The fight over contentious U.S. immigration polices likely is leading to a new political flashpoint in Washington.
After Republicans swept to victory in this week's congressional elections, the country's Democratic president, Barack Obama, is pledging to seek accord on some legislation with opposition lawmakers who in January will control both houses of Congress for the first time since 2007.
Obama said at a news conference this week, though, that by the end of the year he will take unilateral action to change the country's immigration policies - a step that would be adamantly opposed by most Republican lawmakers and some Democrats.
Obama's promised action, depending on the scope of it, could permit millions of migrants who entered the country illegally over the years to stay and work in the United States.
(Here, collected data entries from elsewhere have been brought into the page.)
According to ML-r2SCAN, a (100)-oriented InGa5Al surface [P4/mmm, #123] has a tensile surface stress averaged over directions of 1.08 N/m.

Li3Cu4 in Fmmm, #69 / ML-PBEsol / predicted energy band gap 0.00 eV
Ca12Nb2Ge5O8 in Pnma, #62 / ML-r2SCAN / hole eff. mass 0.65 m_e
HgZnSe2 in Pmn21, #31, (100) surface plane, from the bulk band edges / ML-HSE06 / VBM depth below vacuum 5.79 eV
BaNb4O6 in P4/mmm / ML-r2SCAN (remark: without LO-TO splitting) / highest phonon wavenumber at q = 0 (without LO–TO splitting) 621 1/cm
Cmcm tantalum monoboride (001)/R-3 bismuth triiodide (01-12) junction / ML-r2SCAN+rVV10 (remark: this method failed a lab check) / ideal work of separation 1.46 J/m²
1L gallium selenide in contact with vanadium(100) / ML-r2SCAN+rVV10 / unrelaxed separation energy per unit area 5.44 J/m²
amorphous lanthanum bismuth oxide (Bi/(La+Bi) = 0.12) / ML-r2SCAN with HSE06's shift (remark: a learned potential made the glass; this method failed a lab check) / predicted optical band gap (Tauc) 3.72 eV
junction between Ba0.5Sr0.5Hf0.25Ge0.75O3 and Pb0.5Ca0.5ZrO3, (001) orientation, at the in-plane lattice constant of NdScO3 / an ML model of a dielectric-dependent hybrid with spin–orbit coupling (remark: this method failed a lab check) / valence-band edge of the first layer above that of the second layer -1.17 eV
1L germanium monosulfide in contact with titanium nitride (110) / ML-r2SCAN+rVV10 / unrelaxed separation energy per unit area 3.38 J/m²
Mn3Si2B2 in P-6m2, #187 / ML-r2SCAN / E_f -0.23 eV atom⁻¹
TlMnBr3 in Pnma, #62 / ML-r2SCAN+rVV10 / incompressibility 28.9 GPa
ZrIn4NiO9 in P-62m, #189, at 300 K / ML-r2SCAN / lattice thermal conductivity without isotope scattering 8.3 W/(m K)
amorphous Si0.8Dy0.2O1.38N0.35–gallium nitride interface / ML-r2SCAN with hybrid band edges (remark: a learned potential made the glass; this method failed a lab check; 4f levels left out) / conduction-band edge of the insulator above that of the semiconductor 3.10 eV
P21/c La2Si2O7(011) on I-42d MgGeP2(101), fit 2 / ML-r2SCAN+rVV10 with HSE06 band edges / valence-band edge of the film above that of the substrate -2.64 eV
bilayer PtGa2S2O6F6 / ML-r2SCAN+rVV10 (remark: this method failed a lab check) / W_sep 0.343 J/m²
Cu22BeAl4 in F-43m, #216, (210) surface plane / an ML model of the study of adsorption in HSE06+D4 (starting from r2SCAN's structures) / HSE06+D4 adsorption energy of fluorine -1.48 eV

Estimates from a network trained on simulations (not first-principles results).

Crystal  Symmetry  Theory  Result
Ba8GaRhZn2  Cmmm  ML-r2SCAN  reflectivity at 633 nm 53.9 %
Y3Mg2AlSe8  P63  ML-r2SCAN  predicted logarithmic volume derivative of the minimum direct bandgap 1.28 eV
BGaSr6  Amm2  ML-r2SCAN  Fermi-level density of states g(EF) in the presence of SOC 0.74 per eV per atom
La2FeCuTh  P4/mmm  ML-r2SCAN  interband contribution to ε2 at 3 eV 12.3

Estimates from a network trained on simulations:

With ML-DFT-PBEsol, we obtain for the (100) surface of LiCa4O4F [I4/m] a γ_surf of 0.7 J m⁻².

Calculations on Y₃Si₃PdPtAu₂ [P4̄2m] with ML-DFT (r2SCAN) yield a room-temperature resistivity of 34 μΩ-cm.

Calculations on Sn(100) on MgO(110) (rock salt structure) with ML-r²SCAN+rVV10 (remark: this method failed a lab check) yield an ideal work of separation (W_sep) of 1.0 J m⁻².

With ML-HSE06+SOC, we obtain for the junction between Al₀.₀₆₂₅In₀.₉₃₇₅P and In₀.₄₃₇₅Al₀.₁₂₅Ga₀.₄₃₇₅As on a (001) ZnSe substrate (remark: this method failed a lab check) a valence band offset ΔEv (positive if lower in In₀.₄₃₇₅Al₀.₁₂₅Ga₀.₄₃₇₅As) of -0.5 eV.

The U.S. Senate, still controlled by the Democrats, more than a year ago approved comprehensive immigration changes that could let undocumented migrants eventually become citizens.
But the Republican majority in the House of Representatives has balked at taking a vote on the Senate measure, leading Obama to say he would act on his own, to the extent that he can, to change the policies.
"What I'm not going to do is just wait. I think it's fair to say that I've shown a lot of patience and have tried to work on a bipartisan basis as much as possible and I'm going to keep on doing so," said the president. "But in the meantime, let's figure out what we can do lawfully through executive actions to improve the functioning of the existing system.''
The presumptive Senate Republican majority leader, Senator Mitch McConnell of Kentucky, says such go-it-alone action by the president would ignite a new political firestorm.
"I think the president choosing to do a lot of things unilaterally on immigration would be a big mistake ... it's like waving a red flag in front of a bull to say, 'if you guys don't do what I want, I'm going to do it on my own.'" said McConnell.
Obama has invited Republican and Democratic congressional leaders to the White House for a meeting Friday to talk about their legislative priorities.